Forum Moderators: open

Message Too Old, No Replies

PiplBot

         

keyplyr

6:38 pm on Sep 26, 2017 (gmt 0)

WebmasterWorld Senior Member 10+ Year Member Top Contributors Of The Month




UA: Mozilla/5.0+(compatible;+PiplBot;+http://www.pipl.com/bot/)/Nutch-1.14-SNAPSHOT
Protocol: HTTP/1.0
Robots.txt: No
Host: softlayer.com
169.56.0.0 - 169.63.255.255
169.56.0.0/13

Related discussion: [webmasterworld.com...]

lucy24

7:19 pm on Sep 26, 2017 (gmt 0)

WebmasterWorld Senior Member 10+ Year Member Top Contributors Of The Month



Robots.txt: No
The reason you're not seeing it asking for robots.txt is that it has divided its requests: On my site (not the one I was posting about in 2011) it asks only for robots.txt--a total of four times this month--while on your site it asks only for, well, whatever it is it's looking for. In fact I just double-checked my shared robots.txt to see if it was matching against some other string. (The Nutch element of the UA is new this year, explaining the new-found robots.txt appetite.)

Prior to this month, the last time I set eyes on it was in late 2013. At that time (2011-2013) it divided its efforts between images and the favicon.
:: log search running in background ::
No, wait, I'm wrong. There were lone favicon requests in 2014 and 2015 (personal site). Is it one of those DDG deals where they use someone else's crawl data, but fetch your favicon for the SERP?

keyplyr

7:49 pm on Sep 26, 2017 (gmt 0)

WebmasterWorld Senior Member 10+ Year Member Top Contributors Of The Month



Is it one of those DDG deals where they use someone else's crawl data, but fetch your favicon for the SERP?
I'm thinking not since it is using Nutch.

keyplyr

8:41 pm on Oct 26, 2017 (gmt 0)

WebmasterWorld Senior Member 10+ Year Member Top Contributors Of The Month



Same range but new UA: Mozilla/5.0+(compatible;+PiplBot;+http://www.pipl.com/bot/)

lucy24

10:36 pm on Nov 12, 2017 (gmt 0)

WebmasterWorld Senior Member 10+ Year Member Top Contributors Of The Month



Incidentally, I've always seen it from two different Softlayer IPs in random alternation: 169.48 and 169.60. I checked; there's some non-Softlayer in between the two.

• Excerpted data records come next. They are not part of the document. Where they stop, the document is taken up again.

gas-phase reaction Co(mmp)2 → Co(mmp) + mmp, mmp: 1-methoxy-2-methyl-2-propoxo / PBE0-D3(BJ) (remark: a ground state's spin is unsure) / shortest Co-O distance to the leaving ligand in the reactant 1.847 Å / longest Co-O distance to the leaving ligand in the reactant 2.119 Å / total Wiberg-Mayer bond order to the leaving ligand 0.65 / Bader charge on the leaving ligand in the reactant -0.66 e / electronic dissociation energy to unrelaxed fragments 473 kJ/mol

Calculated properties

crystal, space group, method, result
BeCdGe2As4, I-4, r²SCAN, elastic stiffness C11 107 GPa; elastic stiffness C12 48.0 GPa; elastic stiffness C13 48.8 GPa; elastic stiffness C33 108 GPa; elastic stiffness C44 53.0 GPa; elastic stiffness C66 51.8 GPa
La₂ZnSb₄, No. 115, r²SCAN+rVV10, Zn–Sb nearest-neighbor distance 2.66 Å; nearest-neighbour Sb–Sb distance 3.12 Å; La–Sb nearest-neighbor distance 3.29 Å
La₃Ru₄Ge₄, No. 217, r²SCAN, mean Bader charge on lanthanum atoms 1.45 e; mean Bader charge on ruthenium atoms -0.67 e; mean Bader charge on germanium atoms -0.42 e
CaAu₂Ge, No. 62, r²SCAN, plasma frequency 3.84 eV; root-mean-square Fermi velocity 5.14 ×10⁵ m/s; bulk resistivity × electron mean free path 18.5 ×10⁻¹⁶ Ω m²; lowest plasma frequency ωp 3.29 eV; maximum Drude plasma frequency 4.25 eV; resistivity–mean free path product along the best axis 14.3 ×10⁻¹⁶ Ω m²
La₃CuGeSe₇, No. 173, r²SCAN+rVV10, mean Bader charge on lanthanum atoms 1.85 e; mean Bader charge on copper atoms 0.29 e; mean Bader charge on germanium atoms 1.04 e; mean Bader charge on selenium atoms -0.98 e
Sc₂FeCu, No. 225, r²SCAN, mean Sc Bader volume 11.3 Å³; mean Fe Bader volume 21.9 Å³; mean Cu Bader volume 21.2 Å³
C₁₁H₈Br₂N₄, No. 9, r²SCAN+SOC, r2SCAN gap with SOC 2.02 eV
PrNdO₂Cl₂, No. 99, r²SCAN, conduction-band density-of-states effective mass 0.53 m0; NC (300 K) 9.6e+18 cm⁻³; energy of the next conduction band above the lowest one 0.43 eV; hole effective mass 2.6 m0; mh* (DOS) 14 m0; effective density of states in the valence band at 300 K 1.4e+21 cm⁻³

The Nutch version showed itself on one site in September-October. The shorter, non-Nutch version showed up more recently in what is now my personal site (formerly my only site).

Quirks: The former PiplBot--the one that asked for everything except robots.txt--last showed its face in mid-2015. But even then, only on my old site. So it's not just racing through all registered domain names, which it could perfectly well do in ARIN. To date, it has only requested robots.txt on HTTP. (I stopped redirecting robots.txt before PiplBot first showed up on the HTTPS site, so I don't know how it would have behaved.) One of these days I'll remove the Disallow and see what happens. But it's entirely possible that it has no interest in anything but robots.txt anyway.

keyplyr

1:41 am on Nov 13, 2017 (gmt 0)

WebmasterWorld Senior Member 10+ Year Member Top Contributors Of The Month



"Pipl...
Pipl who need pipl,
Are the luckiest pipl in the world
"

wilderness

11:29 pm on Nov 13, 2017 (gmt 0)

WebmasterWorld Senior Member 10+ Year Member Top Contributors Of The Month



"Same range but new UA: Mozilla/5.0+(compatible;+PiplBot;+http://www.pipl.com/bot/)"

These thing been hammering 9eating 403s) me for about a week from the two Class B's previously mentioned.
Added to robots.txt and it ceased immediately, however continues to request robots.